## What you need to do
Using the data below, work out how many of its lines contain "centre", and give that number with nothing added.

[[ Listed entries, beginning ]]

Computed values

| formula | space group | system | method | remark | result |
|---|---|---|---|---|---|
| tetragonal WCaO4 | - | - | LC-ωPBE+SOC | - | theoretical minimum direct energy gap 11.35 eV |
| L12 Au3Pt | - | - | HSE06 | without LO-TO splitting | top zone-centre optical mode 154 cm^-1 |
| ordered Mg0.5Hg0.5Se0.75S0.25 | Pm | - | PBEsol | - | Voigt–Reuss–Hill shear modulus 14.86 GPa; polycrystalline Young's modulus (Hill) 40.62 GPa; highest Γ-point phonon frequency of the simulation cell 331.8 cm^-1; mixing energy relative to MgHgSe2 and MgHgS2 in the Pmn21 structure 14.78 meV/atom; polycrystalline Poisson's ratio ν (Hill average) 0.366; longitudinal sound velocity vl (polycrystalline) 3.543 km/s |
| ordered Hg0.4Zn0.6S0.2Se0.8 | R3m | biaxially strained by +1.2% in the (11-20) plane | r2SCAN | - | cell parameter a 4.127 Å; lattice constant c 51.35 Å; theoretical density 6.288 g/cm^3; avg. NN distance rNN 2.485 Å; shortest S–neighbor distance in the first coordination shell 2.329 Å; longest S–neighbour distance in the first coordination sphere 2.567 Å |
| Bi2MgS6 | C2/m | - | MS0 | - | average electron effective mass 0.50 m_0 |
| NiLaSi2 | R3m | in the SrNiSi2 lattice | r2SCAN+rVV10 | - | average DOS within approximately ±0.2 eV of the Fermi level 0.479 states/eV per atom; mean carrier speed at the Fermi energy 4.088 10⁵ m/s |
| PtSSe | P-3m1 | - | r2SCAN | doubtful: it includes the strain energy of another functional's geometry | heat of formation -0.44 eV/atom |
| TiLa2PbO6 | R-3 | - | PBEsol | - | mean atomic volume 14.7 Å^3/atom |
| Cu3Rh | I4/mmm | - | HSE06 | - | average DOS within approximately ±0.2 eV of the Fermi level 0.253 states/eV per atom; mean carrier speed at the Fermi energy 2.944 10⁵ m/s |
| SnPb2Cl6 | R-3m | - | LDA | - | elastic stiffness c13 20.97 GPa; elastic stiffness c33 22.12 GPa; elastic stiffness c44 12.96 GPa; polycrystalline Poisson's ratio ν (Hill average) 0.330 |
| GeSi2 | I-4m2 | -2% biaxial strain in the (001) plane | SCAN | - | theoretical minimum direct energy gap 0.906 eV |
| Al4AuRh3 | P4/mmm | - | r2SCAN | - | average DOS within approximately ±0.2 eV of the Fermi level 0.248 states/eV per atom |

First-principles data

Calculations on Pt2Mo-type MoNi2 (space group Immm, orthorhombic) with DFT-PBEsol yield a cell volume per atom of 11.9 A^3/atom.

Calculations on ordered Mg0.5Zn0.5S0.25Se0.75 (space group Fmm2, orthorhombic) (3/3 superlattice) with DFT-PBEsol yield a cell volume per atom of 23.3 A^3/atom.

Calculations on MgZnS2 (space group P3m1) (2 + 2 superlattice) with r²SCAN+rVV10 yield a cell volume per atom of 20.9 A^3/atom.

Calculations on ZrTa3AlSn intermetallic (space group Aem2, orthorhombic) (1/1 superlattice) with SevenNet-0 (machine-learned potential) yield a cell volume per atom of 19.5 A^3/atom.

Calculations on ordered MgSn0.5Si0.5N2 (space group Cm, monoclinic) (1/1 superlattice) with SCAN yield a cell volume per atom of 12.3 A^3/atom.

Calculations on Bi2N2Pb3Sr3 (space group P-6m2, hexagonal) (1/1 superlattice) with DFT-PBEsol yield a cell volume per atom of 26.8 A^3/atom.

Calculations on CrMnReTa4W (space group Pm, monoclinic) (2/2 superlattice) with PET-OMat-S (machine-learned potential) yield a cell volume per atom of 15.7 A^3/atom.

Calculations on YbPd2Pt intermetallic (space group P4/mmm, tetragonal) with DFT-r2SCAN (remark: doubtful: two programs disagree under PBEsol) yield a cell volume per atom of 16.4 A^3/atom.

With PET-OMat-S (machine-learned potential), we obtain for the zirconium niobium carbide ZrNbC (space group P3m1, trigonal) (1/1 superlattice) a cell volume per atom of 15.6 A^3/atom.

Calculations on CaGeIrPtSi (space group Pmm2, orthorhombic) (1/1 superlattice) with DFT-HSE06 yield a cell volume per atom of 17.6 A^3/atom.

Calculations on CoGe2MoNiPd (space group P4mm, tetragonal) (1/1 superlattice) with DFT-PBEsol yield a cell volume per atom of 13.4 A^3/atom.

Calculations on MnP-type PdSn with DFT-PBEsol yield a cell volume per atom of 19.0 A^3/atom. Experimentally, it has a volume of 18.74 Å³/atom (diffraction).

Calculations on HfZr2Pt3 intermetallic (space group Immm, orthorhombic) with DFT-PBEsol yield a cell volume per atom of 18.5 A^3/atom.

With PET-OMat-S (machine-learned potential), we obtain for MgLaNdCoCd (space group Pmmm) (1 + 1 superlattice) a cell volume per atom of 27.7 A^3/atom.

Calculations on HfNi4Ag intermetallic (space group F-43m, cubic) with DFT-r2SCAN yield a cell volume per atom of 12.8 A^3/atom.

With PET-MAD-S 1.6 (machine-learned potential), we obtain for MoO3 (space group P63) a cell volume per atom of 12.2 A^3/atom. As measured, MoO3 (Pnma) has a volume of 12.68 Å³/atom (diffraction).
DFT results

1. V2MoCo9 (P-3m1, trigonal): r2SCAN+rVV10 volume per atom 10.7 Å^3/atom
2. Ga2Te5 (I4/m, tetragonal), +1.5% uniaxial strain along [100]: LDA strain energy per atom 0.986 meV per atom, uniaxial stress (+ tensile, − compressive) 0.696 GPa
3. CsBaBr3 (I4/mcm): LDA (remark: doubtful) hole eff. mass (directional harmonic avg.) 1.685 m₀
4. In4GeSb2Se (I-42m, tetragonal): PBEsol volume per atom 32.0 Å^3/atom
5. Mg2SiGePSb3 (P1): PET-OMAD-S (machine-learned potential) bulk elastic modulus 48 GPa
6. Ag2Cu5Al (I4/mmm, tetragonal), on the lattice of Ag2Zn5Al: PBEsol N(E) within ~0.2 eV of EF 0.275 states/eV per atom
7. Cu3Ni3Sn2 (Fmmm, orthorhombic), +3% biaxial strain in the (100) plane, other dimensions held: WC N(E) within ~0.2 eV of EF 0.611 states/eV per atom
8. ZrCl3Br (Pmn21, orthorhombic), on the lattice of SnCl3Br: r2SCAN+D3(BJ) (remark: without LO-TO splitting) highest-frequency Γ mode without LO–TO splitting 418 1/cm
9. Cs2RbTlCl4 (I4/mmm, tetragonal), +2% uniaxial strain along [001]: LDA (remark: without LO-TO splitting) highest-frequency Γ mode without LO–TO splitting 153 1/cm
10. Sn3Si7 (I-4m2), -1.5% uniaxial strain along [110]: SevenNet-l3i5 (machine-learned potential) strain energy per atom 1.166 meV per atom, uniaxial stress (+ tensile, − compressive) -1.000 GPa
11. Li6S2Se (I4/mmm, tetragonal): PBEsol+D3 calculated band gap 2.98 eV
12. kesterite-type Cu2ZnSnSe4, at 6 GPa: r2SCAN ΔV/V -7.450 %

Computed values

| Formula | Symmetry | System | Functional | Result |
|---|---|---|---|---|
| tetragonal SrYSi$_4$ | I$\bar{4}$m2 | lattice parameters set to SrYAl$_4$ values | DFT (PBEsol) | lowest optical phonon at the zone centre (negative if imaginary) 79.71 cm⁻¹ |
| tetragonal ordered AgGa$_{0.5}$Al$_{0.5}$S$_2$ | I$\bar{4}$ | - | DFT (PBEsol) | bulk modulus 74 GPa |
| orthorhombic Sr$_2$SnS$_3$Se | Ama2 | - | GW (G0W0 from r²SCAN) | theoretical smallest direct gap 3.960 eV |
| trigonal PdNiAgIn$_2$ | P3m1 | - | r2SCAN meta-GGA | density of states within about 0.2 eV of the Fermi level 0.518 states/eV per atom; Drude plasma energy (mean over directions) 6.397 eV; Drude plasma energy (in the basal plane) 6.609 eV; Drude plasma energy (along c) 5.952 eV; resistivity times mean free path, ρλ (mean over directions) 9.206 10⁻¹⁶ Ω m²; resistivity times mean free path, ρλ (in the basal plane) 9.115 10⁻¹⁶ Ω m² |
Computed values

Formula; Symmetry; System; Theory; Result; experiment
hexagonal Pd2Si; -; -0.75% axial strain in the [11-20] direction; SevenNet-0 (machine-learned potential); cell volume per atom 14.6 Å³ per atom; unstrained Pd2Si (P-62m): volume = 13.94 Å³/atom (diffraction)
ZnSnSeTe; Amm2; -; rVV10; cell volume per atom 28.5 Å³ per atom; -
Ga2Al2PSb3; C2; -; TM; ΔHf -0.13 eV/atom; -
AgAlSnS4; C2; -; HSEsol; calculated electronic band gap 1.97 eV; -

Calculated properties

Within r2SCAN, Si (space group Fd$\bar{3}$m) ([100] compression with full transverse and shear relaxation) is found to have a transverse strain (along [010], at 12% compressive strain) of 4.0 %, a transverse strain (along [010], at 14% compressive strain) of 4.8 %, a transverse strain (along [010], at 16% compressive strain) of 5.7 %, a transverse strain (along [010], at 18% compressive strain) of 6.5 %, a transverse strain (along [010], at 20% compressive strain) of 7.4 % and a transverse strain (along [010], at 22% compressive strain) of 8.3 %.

[[ Listed entries, end ]]
[[ Listed entries, beginning ]]

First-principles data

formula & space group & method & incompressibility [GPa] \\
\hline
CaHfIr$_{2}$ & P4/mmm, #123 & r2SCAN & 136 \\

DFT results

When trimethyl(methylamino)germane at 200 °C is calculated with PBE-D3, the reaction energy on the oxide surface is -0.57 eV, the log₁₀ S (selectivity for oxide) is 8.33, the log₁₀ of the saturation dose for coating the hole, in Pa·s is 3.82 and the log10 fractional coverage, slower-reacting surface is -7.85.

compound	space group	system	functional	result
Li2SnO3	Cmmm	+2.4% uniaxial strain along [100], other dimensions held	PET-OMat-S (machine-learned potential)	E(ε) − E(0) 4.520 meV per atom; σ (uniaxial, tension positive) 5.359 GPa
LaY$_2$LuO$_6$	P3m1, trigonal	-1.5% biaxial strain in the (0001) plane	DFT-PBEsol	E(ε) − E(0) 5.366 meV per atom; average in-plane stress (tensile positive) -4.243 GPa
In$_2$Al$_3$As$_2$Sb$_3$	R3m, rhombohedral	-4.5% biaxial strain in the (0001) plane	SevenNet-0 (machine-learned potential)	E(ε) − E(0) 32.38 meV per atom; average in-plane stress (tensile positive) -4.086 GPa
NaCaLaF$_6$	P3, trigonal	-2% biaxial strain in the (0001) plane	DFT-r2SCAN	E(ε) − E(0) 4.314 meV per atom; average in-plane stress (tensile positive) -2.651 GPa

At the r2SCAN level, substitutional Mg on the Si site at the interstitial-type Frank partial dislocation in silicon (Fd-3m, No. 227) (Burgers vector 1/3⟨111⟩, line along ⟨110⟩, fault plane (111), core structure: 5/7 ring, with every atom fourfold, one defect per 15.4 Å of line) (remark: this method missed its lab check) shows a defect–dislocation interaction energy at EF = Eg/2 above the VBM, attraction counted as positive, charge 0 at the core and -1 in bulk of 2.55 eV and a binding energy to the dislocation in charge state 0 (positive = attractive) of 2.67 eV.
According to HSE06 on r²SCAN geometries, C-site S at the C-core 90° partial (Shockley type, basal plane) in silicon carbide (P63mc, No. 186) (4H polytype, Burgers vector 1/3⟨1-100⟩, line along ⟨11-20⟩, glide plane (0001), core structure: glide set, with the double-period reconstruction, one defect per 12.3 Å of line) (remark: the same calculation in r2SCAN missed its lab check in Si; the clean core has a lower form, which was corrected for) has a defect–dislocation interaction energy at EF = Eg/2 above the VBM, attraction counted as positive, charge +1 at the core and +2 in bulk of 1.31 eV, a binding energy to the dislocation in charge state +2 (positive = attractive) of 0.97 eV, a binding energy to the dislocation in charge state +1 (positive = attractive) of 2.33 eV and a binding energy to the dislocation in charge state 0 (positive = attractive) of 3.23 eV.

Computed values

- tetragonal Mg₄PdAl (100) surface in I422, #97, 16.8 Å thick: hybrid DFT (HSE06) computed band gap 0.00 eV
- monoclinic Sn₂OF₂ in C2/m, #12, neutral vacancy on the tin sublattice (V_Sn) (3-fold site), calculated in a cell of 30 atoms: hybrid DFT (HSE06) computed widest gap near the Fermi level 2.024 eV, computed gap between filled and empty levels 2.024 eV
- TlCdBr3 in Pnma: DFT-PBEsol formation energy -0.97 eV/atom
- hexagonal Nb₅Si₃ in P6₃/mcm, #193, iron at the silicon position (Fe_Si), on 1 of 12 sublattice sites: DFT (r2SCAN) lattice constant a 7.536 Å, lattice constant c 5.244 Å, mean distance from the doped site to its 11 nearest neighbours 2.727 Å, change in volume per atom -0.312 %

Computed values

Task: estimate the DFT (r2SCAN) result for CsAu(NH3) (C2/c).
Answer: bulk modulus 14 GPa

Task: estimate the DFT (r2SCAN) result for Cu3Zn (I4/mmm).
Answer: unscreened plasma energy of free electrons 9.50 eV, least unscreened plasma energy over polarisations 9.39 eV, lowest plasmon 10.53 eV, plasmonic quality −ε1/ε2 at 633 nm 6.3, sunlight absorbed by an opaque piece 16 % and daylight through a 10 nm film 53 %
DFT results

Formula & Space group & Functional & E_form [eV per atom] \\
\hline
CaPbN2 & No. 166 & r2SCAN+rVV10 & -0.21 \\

[[ Listed entries, end ]]

## Output below
2